A full, exact copy of the records below is the required answer.

(Collected data)
....

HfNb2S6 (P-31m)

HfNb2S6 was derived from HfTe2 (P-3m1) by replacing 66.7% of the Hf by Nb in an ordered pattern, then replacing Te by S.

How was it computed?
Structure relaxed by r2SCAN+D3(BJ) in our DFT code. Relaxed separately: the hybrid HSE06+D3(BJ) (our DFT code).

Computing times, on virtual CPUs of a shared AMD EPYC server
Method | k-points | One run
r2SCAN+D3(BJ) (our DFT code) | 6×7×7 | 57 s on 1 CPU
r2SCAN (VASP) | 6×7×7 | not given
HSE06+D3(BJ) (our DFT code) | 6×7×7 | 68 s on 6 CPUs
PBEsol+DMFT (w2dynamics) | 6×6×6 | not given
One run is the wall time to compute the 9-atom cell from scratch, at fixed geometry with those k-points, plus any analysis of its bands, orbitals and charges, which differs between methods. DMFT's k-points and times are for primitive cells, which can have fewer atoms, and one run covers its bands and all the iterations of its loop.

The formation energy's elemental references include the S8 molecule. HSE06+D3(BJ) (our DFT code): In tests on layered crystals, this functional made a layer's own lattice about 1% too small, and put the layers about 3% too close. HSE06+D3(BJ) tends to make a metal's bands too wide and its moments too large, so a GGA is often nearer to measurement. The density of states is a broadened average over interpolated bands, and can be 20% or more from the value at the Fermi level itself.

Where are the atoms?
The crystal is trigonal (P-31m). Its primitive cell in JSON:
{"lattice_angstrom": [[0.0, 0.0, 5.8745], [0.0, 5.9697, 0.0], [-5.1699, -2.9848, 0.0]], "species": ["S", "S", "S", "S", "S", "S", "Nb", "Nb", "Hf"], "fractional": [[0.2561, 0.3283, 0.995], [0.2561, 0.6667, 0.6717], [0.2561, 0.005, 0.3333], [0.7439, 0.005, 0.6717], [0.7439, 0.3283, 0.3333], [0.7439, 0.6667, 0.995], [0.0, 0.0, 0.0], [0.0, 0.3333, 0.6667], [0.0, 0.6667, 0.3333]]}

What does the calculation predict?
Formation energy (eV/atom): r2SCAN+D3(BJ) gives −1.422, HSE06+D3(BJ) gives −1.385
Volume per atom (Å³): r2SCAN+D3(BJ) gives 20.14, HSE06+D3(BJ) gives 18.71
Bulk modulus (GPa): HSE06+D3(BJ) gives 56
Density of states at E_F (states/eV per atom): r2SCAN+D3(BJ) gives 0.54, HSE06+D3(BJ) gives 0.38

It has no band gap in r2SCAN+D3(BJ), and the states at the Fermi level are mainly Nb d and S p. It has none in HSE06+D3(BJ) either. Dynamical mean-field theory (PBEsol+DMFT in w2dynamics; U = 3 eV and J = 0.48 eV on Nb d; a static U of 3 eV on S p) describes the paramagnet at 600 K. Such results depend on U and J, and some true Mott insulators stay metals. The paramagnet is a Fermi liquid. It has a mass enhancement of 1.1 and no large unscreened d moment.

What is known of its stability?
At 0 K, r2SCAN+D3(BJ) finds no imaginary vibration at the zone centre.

....

_Answer to this task_.
HfNb2S6 (P-31m)

HfNb2S6 was derived from HfTe2 (P-3m1) by replacing 66.7% of the Hf by Nb in an ordered pattern, then replacing Te by S.

How was it computed?
Structure relaxed by r2SCAN+D3(BJ) in our DFT code. Relaxed separately: the hybrid HSE06+D3(BJ) (our DFT code).

Computing times, on virtual CPUs of a shared AMD EPYC server
Method | k-points | One run
r2SCAN+D3(BJ) (our DFT code) | 6×7×7 | 57 s on 1 CPU
r2SCAN (VASP) | 6×7×7 | not given
HSE06+D3(BJ) (our DFT code) | 6×7×7 | 68 s on 6 CPUs
PBEsol+DMFT (w2dynamics) | 6×6×6 | not given
One run is the wall time to compute the 9-atom cell from scratch, at fixed geometry with those k-points, plus any analysis of its bands, orbitals and charges, which differs between methods. DMFT's k-points and times are for primitive cells, which can have fewer atoms, and one run covers its bands and all the iterations of its loop.

The formation energy's elemental references include the S8 molecule. HSE06+D3(BJ) (our DFT code): In tests on layered crystals, this functional made a layer's own lattice about 1% too small, and put the layers about 3% too close. HSE06+D3(BJ) tends to make a metal's bands too wide and its moments too large, so a GGA is often nearer to measurement. The density of states is a broadened average over interpolated bands, and can be 20% or more from the value at the Fermi level itself.

Where are the atoms?
The crystal is trigonal (P-31m). Its primitive cell in JSON:
{"lattice_angstrom": [[0.0, 0.0, 5.8745], [0.0, 5.9697, 0.0], [-5.1699, -2.9848, 0.0]], "species": ["S", "S", "S", "S", "S", "S", "Nb", "Nb", "Hf"], "fractional": [[0.2561, 0.3283, 0.995], [0.2561, 0.6667, 0.6717], [0.2561, 0.005, 0.3333], [0.7439, 0.005, 0.6717], [0.7439, 0.3283, 0.3333], [0.7439, 0.6667, 0.995], [0.0, 0.0, 0.0], [0.0, 0.3333, 0.6667], [0.0, 0.6667, 0.3333]]}

What does the calculation predict?
Formation energy (eV/atom): r2SCAN+D3(BJ) gives −1.422, HSE06+D3(BJ) gives −1.385
Volume per atom (Å³): r2SCAN+D3(BJ) gives 20.14, HSE06+D3(BJ) gives 18.71
Bulk modulus (GPa): HSE06+D3(BJ) gives 56
Density of states at E_F (states/eV per atom): r2SCAN+D3(BJ) gives 0.54, HSE06+D3(BJ) gives 0.38

It has no band gap in r2SCAN+D3(BJ), and the states at the Fermi level are mainly Nb d and S p. It has none in HSE06+D3(BJ) either. Dynamical mean-field theory (PBEsol+DMFT in w2dynamics; U = 3 eV and J = 0.48 eV on Nb d; a static U of 3 eV on S p) describes the paramagnet at 600 K. Such results depend on U and J, and some true Mott insulators stay metals. The paramagnet is a Fermi liquid. It has a mass enhancement of 1.1 and no large unscreened d moment.

What is known of its stability?
At 0 K, r2SCAN+D3(BJ) finds no imaginary vibration at the zone centre.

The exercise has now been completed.